The global dairy market is entering a turbulent phase as rising milk output across key producing regions outpaces demand, driving prices downward. The imbalance is now threatening Fonterra Co-operative Group’s forecast farmgate milk price of NZ$10 per kilogram of milk solids (kgMS) for the 2025/26 season, a level that once looked attainable amid strong global demand.
Oversupply Weakens Market Confidence
Following favourable weather, lower feed costs, and improved margins in 2024, farmers in New Zealand, Europe, and the United States expanded production significantly. The resulting oversupply has seen Global Dairy Trade (GDT) prices decline for six consecutive auctions, particularly affecting whole milk powder, the key driver of Fonterra’s payout model.
Analysts now expect the cooperative to revise its price forecast to the mid-to-high NZ$9 9/kgMS range, reflecting weakening export returns and the burden of global surplus.
Farmer Margins Under Pressure
For New Zealand farmers, even a modest price cut could squeeze already tight profit margins. Rising input and compliance costs, coupled with stronger domestic competition from processors such as Open Country Dairy and Olam Foods, are compounding financial stress across the sector.

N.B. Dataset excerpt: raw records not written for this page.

Properties predicted by machine learning for possibly hypothetical materials

According to ML-r²SCAN, ordered MgSn0.5Si0.5As2 [I-42m] (at a temperature of 300 K) has a phonon thermal conductivity of the isotopically pure crystal of 14.6 W/(m·K). According to ML-r²SCAN, CeNaS2 [P21/c] (at a temperature of 300 K) has a phonon thermal conductivity of the isotopically pure crystal of 2.16 W/(m·K). According to ML-r2SCAN+rVV10, PbBeAg2Se4 [I-4] has a Tr(κL)/3 of the isotopically pure material at room temperature (BTE, r2SCAN functional) of 0.69 W/(m·K). According to ML-r2SCAN+rVV10, Zn2YLiS4 [P-3m1] has a Tr(κL)/3 of the isotopically pure material at room temperature (BTE, r2SCAN functional) of 4.4 W/(m·K). According to ML-r²SCAN, BiVTmHO5 [I-42m] has a Tr(κL)/3 of the isotopically pure material at room temperature (BTE, r2SCAN functional) of 2.02 W/(m·K). At the ML-r2SCAN+U level, TcMo2Ba4O12 [P63mc] (at a temperature of 300 K) shows a phonon thermal conductivity of the isotopically pure crystal of 1.87 W/(m·K). At the ML-r2SCAN+rVV10 level, SnNa4Se4 [P-421c] (at a temperature of 300 K) shows a phonon thermal conductivity of the isotopically pure crystal of 0.78 W/(m·K). According to ML-r2SCAN+rVV10, AgGaGeSe4 [I-4] (at 300 K) has a phonon thermal conductivity of the isotopically pure crystal of 2.26 W/(m·K). According to ML-r2SCAN+rVV10, ZrBa6S8 [Fm-3m] (at a temperature of 300 K) has a phonon thermal conductivity of the isotopically pure crystal of 2.56 W/(m·K). According to ML-r2SCAN+rVV10, Pa3Na2FrTe9 [Pbca] has a Tr(κL)/3 of the isotopically pure material at room temperature (BTE, r2SCAN functional) of 0.44 W/(m·K). At the ML-r²SCAN level, NpCuRbSe3 [Cmcm] shows a Tr(κL)/3 of the isotopically pure material at room temperature (BTE, r2SCAN functional) of 1.97 W/(m·K). At the ML-r²SCAN level, YGa7As8 [F-43m] (at a temperature of 300 K) shows a phonon thermal conductivity of the isotopically pure crystal of 9.5 W/(m·K).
# Neural-network predictions for real and hypothetical materials

[ML-r2SCAN] BaSr₆Ga₂Cu₅Pd (I4/mcm): bulk modulus B_0 = 33 GPa
[ML-r2SCAN] TaB₂ on a CdS(000-1) substrate: interfacial energy = 0.4 J m-2
[ML-r²SCAN+rVV10 with HSE06 band edges] Sr₃In₂P₄ (Pnnm), Si_P, in the growth that favours it most (remark: further charges may be stable): formation energy with the Fermi level at midgap = 1.5 eV
[ML-r²SCAN+U] Lu₃AlO₆ (Cmc2₁): modulus of rigidity = 78 GPa
[ML-RPBE] MgO2 (Pa-3), (201) surface: energy of adsorption of OOH (GGA-RPBE) = 4.0 eV
[ML-r²SCAN+rVV10] double-layer TaSe₄I (remark: this method failed a lab check): work of adhesion = 0.27 J m-2
[ML-r²SCAN+rVV10] glassy As₂₃Hf₅₆Si₂₁ (remark: a learned potential made the glass): formation energy = -0.7 eV/atom
[ML-r²SCAN+rVV10 with HSE06 band edges] Ba₂MgWO₆(100) (Fm-3m) on a CuGaS₂(101) (I-42d) substrate: hole barrier from Ba₂MgWO₆ into CuGaS₂ = -1.8 eV
[ML-r²SCAN with HSE06 band edges] LiVCl₆ (R-3), Vac_Cl (remark: further charges may be stable): (1+/0) level relative to the valence band maximum = 1.2 eV
[ML-HSE06] Li₂MgThTe₃Se (Pc): predicted VBM–CBM gap = 2.1 eV
[ML-r2SCAN] BaCr–a-Al₂O₃ interface, interfacial oxygen 7 nm⁻² (remark: a learned potential made the glass): unrelaxed interfacial separation energy per unit area = 2.1 J m-2
[ML-r²SCAN+rVV10 with HSE06 band edges] monolayer GeS on In(001) (remark: this method failed a lab check): electron injection barrier = 0.8 eV
[ML-r2SCAN] glassy Cu₇₆N₂₄ (remark: a learned potential made the glass; the modulus is about 15% above a fully relaxed glass's): Young's modulus = 66 GPa
[ML-HSE06 with spin–orbit coupling] In₀.₅Ga₀.₅As/Hg₀.₁₈₇₅Cd₀.₈₁₂₅Se heterojunction (substrate: InP(001)) (remark: this method failed a lab check): hole barrier from In₀.₅Ga₀.₅As into Hg₀.₁₈₇₅Cd₀.₈₁₂₅Se = 0.5 eV
[ML-r²SCAN+rVV10] LiBiCl₄ (I4₁/a): bulk modulus B_0 = 33 GPa
[ML-r²SCAN with HSE06 band edges] YS on β-Ga2O3(100) (remark: this method failed a lab check): electron injection barrier = 0.1 eV
[ML-r²SCAN+rVV10] Ag3BiSb2Te3Se4 (P213): modulus of rigidity = 13 GPa
[ML-r²SCAN, from the Fermi surface] Sc₄Tc₆Ge (Fm-3m): ⟨ħω_p⟩ = 3.2 eV
[ML-r2SCAN] TaCr (Pm-3m), (100) surface: workfunction = 3.8 eV
[ML-r²SCAN+rVV10] Ba2AuAt (R-3m): formation energy from the elements = -1.1 eV/atom
[ML-r²SCAN with HSE06's shift] glassy Mg₀.₇₄Ge₀.₂₆O₁.₂₆ (remark: a learned potential made the glass; this method failed a lab check): predicted Tauc band gap = 4.2 eV
[ML-r²SCAN with HSE06 band edges] Ba₃W₂O₉ (R-3c), S_O, in the growth that favours it most (remark: further charges may be stable): formation energy with the Fermi level at midgap = 1.6 eV
[ML-r²SCAN+rVV10] Tl₂CaUTe₄(111) surface (P2/m): surface energy = 0.4 J m-2
[ML-r2SCAN] Nb₁₅SnN₈ (Cm): bulk modulus B_0 = 253 GPa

Strategic Focus on Value-Added Growth
In response, Fonterra continues to prioritise its Ingredients and Foodservice divisions, while expanding its high-margin presence in Greater China. Analysts believe this strategic pivot could provide resilience amid commodity volatility.
While long-term dairy demand remains steady, the immediate challenge lies in rebalancing supply and sustaining profitability. For Fonterra and the wider dairy sector, cost discipline, innovation, and market diversification will determine how well they weather this supply-driven downturn.